If you see an open electric box with mixed wires tied together and dangling out of it, and the Agent says that is nothing to worry about... if you touch the wood around a soffit and it crumbles in your hand, and your Agent tells you its an easy fix, so don't worry... you might want to consider doing a lot more investigating into the property, and the Agent you are working with, before you go ahead with any deals. Unless of course, you are in the business of buying fixer uppers.

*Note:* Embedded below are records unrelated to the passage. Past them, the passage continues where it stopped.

Computed values

Calculations on tetragonal scheelite BiVO4 (I41/a) (-1.5% uniaxial strain along [110]) with PBEsol yield a c of 11.63 Å, a mass density of 7.151 g/cm³, an average nearest-neighbor distance of 1.837 Å, a min. Bi–1NN distance of 2.396 Å, a longest Bi–X distance (X = first-shell neighbor) of 2.465 Å and a mean ε_trans of 0.521 %. In experiments on unstrained BiVO4 (pucherite, Pbcn), the density is 6.57 g/cm³. In experiments on unstrained BiVO4 (tetragonal scheelite type, I41/a), a = 5.147, c = 11.722 Å. Calculations on FeCo7 (P4/mmm) with PET-OMat-S (machine-learned potential) yield a formation energy per atom of 0.01 eV atom⁻¹. With SevenNet-0 (machine-learned potential), we obtain for a nanosheet of vanadium disulfide (uniaxial ΔL/L_0 = +0.75% along the in-plane direction orthogonal to a shortest lattice vector) (remark: without LO-TO splitting) a highest-frequency Γ mode without LO–TO splitting of 345 cm-1. With EAM (force field), we obtain for Ni6PtFe (#225) (-3% strain applied along the [111] axis) an energy difference ΔE with respect to the unstrained lattice of 9.549 meV/atom and a σ (uniaxial, tension positive) of -9.193 GPa. With PBEsol, we obtain for BeCd3Se3Te (#156) an average electron effective mass of 0.09 m0. With LDA, we obtain for Ni6Pt (#12) (antiferromagnetic order between adjacent (010) planes) a mass density of 12.02 g/cm³ and an average nearest-neighbor distance of 2.415 Å. With LDA, we obtain for TiScN2 (#123) a Debye temperature from elastic wave velocities of 961.8 K. With SevenNet-0 (machine-learned potential), we obtain for NaCaO2 (#123) a mean atomic volume of 14.0 Å3/atom. Calculations on filled skutterudite Ru4GdP12 with PBE+U yield a unit-cell edge length a of 8.081 Å. In the lab, Ru4GdP12 (Im-3) shows a = 8.037 Å (powder XRD). Calculations on Sn2Ni2Cu3Ag (#25) (-0.75% strain applied along the [100] axis) with PET-OMat-S (machine-learned potential) yield a mean atomic volume of 14.7 Å3/atom. With GW (G0W0@PBE), we obtain for Ge4SSeTe2 (Pm) a calculated E_g (direct) of 0.751 eV. Calculations on sodium thiophosphate (#121) with PBE yield a calculated E_g (direct) of 2.872 eV. Measurements on Na3PS4 (P-421c) find a band gap of 4.05 eV (powder, UV-vis diffuse reflectance). With PBE, we obtain for W2GeSiO8 (Cmmm) a DOS near E_F (about ±0.4 eV) of 0.121 states/eV per atom. Calculations on W2NbTaAs8 (#8) with PET-MAD-S 1.6 (machine-learned potential) yield a lowest optical-branch frequency at the BZ center (negative for an imaginary mode) of 70.69 cm-1. Calculations on VO2Br (#123) (same cell size and shape as TaO2Br) with PBEsol yield a DOS near E_F (about ±0.2 eV) of 0.354 states/eV per atom, a mean carrier speed at the Fermi energy of 2.560 10⁵ m/s and a largest atomic spin magnetic moment of 0.000 μB. With PBE+D3(BJ), we obtain for PtHfSSe3 (#156) (applied [11-20]–[0001] shear of +3%) an average nearest-neighbor distance of 2.548 Å, a min. Se–1NN distance of 2.505 Å and a longest Se–X distance (X = first-shell neighbor) of 2.683 Å. With PBEsol, we obtain for wurtzite InN (P63mc) (-1.5% biaxial strain in the (11-20) plane) a mean atomic volume of 15.3 Å3/atom. When unstrained InN (P63mc) is measured, the volume is 15.39 Å³/atom (diffraction). With r2SCAN, we obtain for iridium oxide (#136) (under biaxial strain of +2% in the (110) plane) a DOS near E_F (about ±0.2 eV) of 0.513 states/eV per atom, an energy difference ΔE with respect to the unstrained lattice of 18.26 meV/atom and a mean in-plane stress (negative in compression) of 13.29 GPa. Calculations on BeZn3S4 (P3m1) (-2% biaxial strain in the (11-20) plane) with PBEsol yield an average electron effective mass of 0.21 m0. With MACE-MPA-0 (machine-learned potential), we obtain for TaNb2CN2 (P-6m2) a bulk modulus B of 327 GPa. With PBE0@PBE, we obtain for SnZrPb2O6 (#160) (under biaxial strain of -0.8% in the (0001) plane) (remark: doubtful: the step to a band edge, which was taken from another method's bands, may not hold here) a calculated VBM–CBM gap of 5.09 eV. Calculations on NbTiN2 (#187) with MACE-MPA-0 (machine-learned potential) yield a formation energy per atom of -1.28 eV atom⁻¹. Calculations on SnZrGe3SiN8 (#6) with PBE yield an average distance from the Zr site to its 4 nearest neighbors of 2.025 Å. With PBE+D3(BJ), we obtain for SnSTe (#11) (under biaxial strain of +2% in the (010) plane) a longest Sn–X distance (X = first-shell neighbor) of 2.982 Å and an ε_zz (z normal to the (010) plane) of -1.458 %.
Calculated properties

A Zn atom (bonded to 5 O; 2.36 Å from the defect) at an O vacancy holding one H (charge +1; as H on metal; the missing O was bonded to 1 In, 1 Ga and 1 Zn; nearest metals In at 1.7 Å, Ga at 2.1 Å, Zn at 2.2 Å, Zn at 2.8 Å and Ga at 3.0 Å) in InGaZnO4 (amorphous, quench rate = 3 K/ps) was studied in r2SCAN (remark: such values missed their lab check; a learned potential made the glass), where its C_Q(⁶⁷Zn) equals -15.4 MHz and its electric-field-gradient (EFG) asymmetry η equals 0.76.

Within harmonic transition-state theory on r2SCAN+rVV10//rev-vdW-DF2, the reaction Ru(tmm)(CO)3* → Ru(CO)3* + tmm* on Ru(0001) precovered with 10.1 O per nm² (1.59 nm² cell, tmm: trimethylenemethane) (remark: the same calculation in rev-vdW-DF2 missed its lab check on clean surfaces' barriers; the barrier may be far too high, as the path may not begin at the reactant's lowest pose; DFT didn't follow the whole path; may be too fast, as any rise to the separated fragments isn't counted) is found to have a base-10 logarithm of the forward reaction rate constant in s⁻¹ at 200 °C of -7.0, a base-10 logarithm of the forward reaction rate constant in s⁻¹ at 300 °C of -3.3, a base-10 logarithm of the forward reaction rate constant in s⁻¹ at 400 °C of -0.8 and a log10(s_r) at 300 °C, with s_r the reactive sticking coefficient without blocking by the layer of -5.0.

Within r2SCAN+rVV10, one N2 molecule in a-SiO2 (at one cell's bottleneck, in a ring of 7 Si and 7 O atoms, centred 2.23 Å from the nearest atom of the undisturbed glass, closest contact N to O 2.54 Å, at the transition state) (remark: a learned potential made the glass) is found to have a maximum guest harmonic frequency in the frozen-host approximation of 2490 cm⁻¹, a 2nd highest harmonic vibrational wavenumber of the guest in the rigid glass of 270 cm⁻¹, a 3rd largest harmonic wavenumber of the guest species with the host immobilized of 240 cm⁻¹, a 4th highest harmonic eigenfrequency of the guest with the glass immobilised of 200 cm⁻¹ and a 5th highest harmonic eigenfrequency of the guest with the glass immobilised of 180 cm⁻¹.

Within rev-vdW-DF2, AlH(CH3)* on Al/Ni-terminated NiAl(110) precovered with 12.8 Al*/nm² (0.94 nm² cell) (remark: an adsorbed state may be short-lived) is found to have a shortest aluminum-aluminum bond from adsorbate to surface of 2.57 Å, a shortest H–Al bond length between adsorbate and surface of 1.73 Å, an internal Al-C bond length of the adsorbate of 1.96 Å, an internal C-H bond length of the adsorbate of 1.10 Å and an internal Al-H bond length of the adsorbate of 1.81 Å.

Within HSE06 on r2SCAN+rVV10 geometries, Sc-doped wurtzite GaN with Sc on 16.7% of cation sites ((0001) film at +1% biaxial strain, one quasi-random Ga40Sc8N48 cell, lowest unconstrained path found for polarization reversal in 48 formula units) is found to have a computed bandgap energy (at the transition state) of 3.2 eV.

dissociative electron attachment to gas-phase AlCl3 yielding Cl⁻ and AlCl2 was studied in B2GP-PLYP-D3(BJ)//ωB97X-D3(BJ) (remark: not checked against measurements), where its minimum energy thermochemically required for the reaction at 0 K equals 1.37 eV.

Within r2SCAN, interfacial C at coincident Cu(111)/w-AlN(0001) (Al-terminated) (one solute atom per 0.72 nm², matched at 13:9 surface cells, rotated by 13.9°, AlN strained by -2.2% and -2.2%) (remark: this method missed its lab check; an idealized interface, with no sites tried inside the AlN; the conductor would break within itself first; includes a transfer of charge that parted faces wouldn't have) is found to have a change in Griffith work of interfacial separation per solute atom (Rice-Wang, negative if embrittling), solute on the AlN fracture surface of -1.01 eV and a change in work of separation per unit area, solute on the AlN fracture surface of -0.22 J/m^2.

Within CCSD(T)//ωB97X-D3(BJ), the gas-phase ligand exchange SiBr4 + Si2H6 → SiHBr3 + SiH3SiH2Br (remark: not checked against measurements; its basis overbinds saddles with such heavy atoms, so the barrier is probably too low) is found to have an enthalpic barrier at 298 K from infinitely separated reactants along the singlet reaction path of 177.6 kJ mol⁻¹.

First-principles data

cation-deficient wurtzite Zn0.67Mg0.33O with 2.08% of cation sites vacant to compensate Sn on 2.08% of cation sites, single-domain, fully relaxed Zn30Mg16SnO48 supercell, one special quasi-random structure by DFT-LDA (remark: the same calculation in r2SCAN+rVV10 missed its lab check; linear only in small strains; functionals disagree widely) -> piezoelectric constant d33,f of a clamped film (along c) 29.28 pm/V
t-Hf0.5Zr0.5O2:Zn (P42/nmc) with 6.25% Zn on the cation sublattice and 3.12% charge-compensating V_O on the O sublattice, cell and ions relaxed to zero stress, single Hf15Zr15Zn2O62 SQS cell by DFT (PBEsol) (remark: the same calculation in r2SCAN+rVV10 missed its lab check) -> energy relative to the polar Pca21 phase 3.8 meV per formula unit
amorphous InGaZnO4 with a low mass density of 5.53 g cm⁻³, O atom (bonded to 1 In and 2 Ga; 3.42 Å from the defect) at an O vacancy holding one H (charge -1; as H on metal; the missing O was bonded to 1 Ga and 2 Zn; nearest metals Ga at 1.8 Å, Zn at 2.1 Å, Zn at 2.6 Å, In at 2.9 Å and Ga at 3.1 Å) by r2SCAN meta-GGA (remark: such values missed their lab check; a learned potential made the glass; the structure isn't a minimum in HSE06; it may ionize in a larger cell; metals trap two of the electrons, and in HSE06 such forms are almost never as stable as charge +1; includes a lasting rearrangement of the glass) -> quadrupole coupling C_Q of ¹⁷O 4.18 MHz, field-gradient asymmetry η 0.28
Ca/Mo co-doped tetragonal HfO2 (P42/nmc) with 6.25% Ca and 6.25% Mo on the cation sites, cell and ions relaxed to zero stress, single Hf28Ca2Mo2O64 SQS cell by HSE06 on r2SCAN+rVV10 geometries (remark: not checked against measurements; the tetragonal cell is distorted, and is tetragonal only on average) -> theoretical band gap (counting any defect levels) 3.51 eV
Nb on Mo's site in free-standing monolayer 2H-MoTe2 by r2SCAN+rVV10 (remark: depends on the cell's size; such values missed their lab check) -> transition level above valence band (+1/0) -0.21 eV, transition level below conduction band (+1/0) 1.38 eV, transition level relative to the vacuum level (+1/0) -5.29 eV
gas-phase ion-pair process e⁻ + SeCl(SH) → SeCl⁺ + SH⁻ + e⁻ by B2GP-PLYP-D3(BJ)//ωB97X-D3(BJ) (remark: not checked against measurements) -> thermochemical threshold energy at 0 K 9.42 eV
dissociative electron attachment to gas-phase ReCl2 yielding Cl⁻ and ReCl by PBE0-D3(BJ)//ωB97X-D3(BJ) (remark: not checked against measurements; a ground state's spin is unsure) -> thermochemical threshold energy at 0 K 1.10 eV
on Rh(111), the step SiHOC(CH3)(CHC(CH3)(O))(a) → acac(a) + SiH(a), acac: acetylacetonate by rev-vdW-DF2 (remark: not checked against measurements) -> reaction energy (each species adsorbed separately) 0.34 eV
a free-standing (001) film of 6 cation layers cut from polar orthorhombic (Pca21) HfO2, polar axis c, with 1 × (OH⁻ added on the positive face and H⁺ added on the negative face) per 26 Å² cell by r2SCAN on r2SCAN+rVV10 geometries (remark: not checked against measurements; rough, as the bare film leaves this phase) -> energy change from the bare film (per pair of charges put on the faces, taking up H2O, negative if favorable) -0.671 eV
polar orthorhombic (Pca21) ZrO2 with In on 12.5% of the cation sites and Ta on 12.5% of the cation sites, stress-free, one quasi-random Zr24In4Ta4O64 cell, uniform polarization reversal through the tetragonal structure by DFT-LDA (remark: not checked against measurements) -> switching barrier 47.3 meV per formula unit, energy of the reversed state relative to the start, with the dopants left in place 0.5 meV per formula unit, spontaneous polarization (half the charge switched along c) 55.7 μC/cm²
gas-phase dissociation HfF4(thf)⁻ → HfF3(thf) + F⁻, thf: tetrahydrofuran by ωB97M-V//ωB97X-D3(BJ) (remark: not checked against measurements; the ion is at best metastable; a dipole-bound anion wouldn't show in this basis) -> dissociation energy at 0 K 3.28 eV
amorphous In-Zn mixed oxide with a molar In-to-Zn ratio of 5:1, In atom (bonded to 5 O and 1 H; to 6 O without the defect; 1.84 Å from the defect) at an O vacancy holding two H (charge 0; as two H on metals; the missing O was bonded to 4 In and 1 Zn; nearest metals Zn at 1.7 Å, In at 2.4 Å, In at 2.6 Å, In at 2.7 Å and In at 2.7 Å) by LAK on r2SCAN geometries (remark: such values missed their lab check, which had only other elements; a learned potential made the glass) -> quadrupole coupling C_Q of ¹¹⁵In -354 MHz
NH2/NH-terminated a-Si3N4 (4.3 NH2 nm⁻², 4.3 NH nm⁻²), Si atom (in C3H9Si; bonded to 3 C, and to N of the surface) of the adsorbed product of the step N-H* + SiMe3(NMe2) → N-SiMe3* + HNMe2, adsorbate coverage of 0.86 per nm² by HSE06 ΔSCF on r2SCAN+rVV10 geometries (remark: its lab check passed, but had no case like this; one small patch, and a learned potential made the glass; the surface is metastable, as it has a lower form; the product may have lower forms) -> core-level Si 2p3/2 binding energy (from the vacuum level of the adsorbate-free surface, calibrated to one measured line) 104.52 eV, core-level Si 2p3/2 binding-energy shift (relative to the substrate's own line) -0.75 eV
am-Ga2O3, Ga atom (bonded to 4 O; 3.61 Å from the defect) at an O vacancy holding one H (charge -1; as H on metal; the missing O was bonded to 3 Ga; nearest metals Ga at 1.8 Å, Ga at 1.9 Å, Ga at 2.4 Å, Ga at 3.3 Å and Ga at 3.6 Å) by LAK on r2SCAN geometries (remark: such values missed their lab check; a learned potential made the glass; metals trap two of the electrons, and in HSE06 such forms are almost never as stable as charge +1) -> quadrupole coupling C_Q of ⁷¹Ga -21.5 MHz
monoclinic ZrO2 (P21/c), Te on O's site, on the O site with 3 Zr neighbours at a mean 2.09 Å, net spin 0 μB at charge 0 and 1 μB at charge -1 by HSE06 hybrid DFT (remark: from an extrapolated curve; such barriers missed their lab check, and real ones can be far lower) -> classical capture barrier from the configuration-coordinate curves (electron capture at charge 0) 0.04 eV, Marcus capture barrier (electron capture at charge 0) 0.05 eV
gaseous Ge(nacnac)2, nacnac: N,N'-dimethyl-2,4-pentanediiminato by PBE0-D3(BJ) (remark: a ground state's spin is unsure) -> Ge-N distance (centre to ligand) 1.814 Å, intrinsic atomic orbital charge on the central Ge 1.36 e, Bader charge on the central Ge 2.24 e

You wouldn't consider buying a new car that had a door that kept opening as you drove down the street, and had an engine that sputtered and stalled every time you got it to 40 mph, if the car salesman told you those issues would work themselves out after the first few hundred miles, would you?
Other things to consider
Look up the licensing
Most States will have an official licensing department that you can check online for Agent credentials to see if the person is licensed, and if there have been any disciplinary actions or complaints.
Select an Agent with the right credentials
Just as doctors specialize, so do Agents. Some Agencies provide more training than others, if you are dealing with a Nationally recognized firm, chances are their Agents and Brokers have some of the best training and tools to work with. Where as a small unrecognized company may not even be performing what they're legally required to.
In addition, what other jobs and experiences has the Agent had, is your Agent a former contractor/builder, or are they doing this part time until they can get that fulltime teacher's job they've always wanted, its good to know the background of the Agent you are working with, be wary of the one that leaves their Agent's page blank and void of information, that could be a sign that they don't really care or aren't in it for the long term.
Research how long the Agent has been in Real Estate
If they haven't been in business more than a couple of years, they're learning on you and that's not good, but if they are working for a reputable (well known and thought of) Agency and their Broker is very reputable, it may not be a bad thing at all, a well supported new Agent is likely to work harder for you than anyone else.
The Broker will not likely suffer a bad Agent, or one that endangers his or her own reputation. Ultimately, what you're looking for is someone who is actively engaged in a particular area and price range. You'll want to know what knowledge of those two factors the Agent can demonstrate and what kind of market experience they have.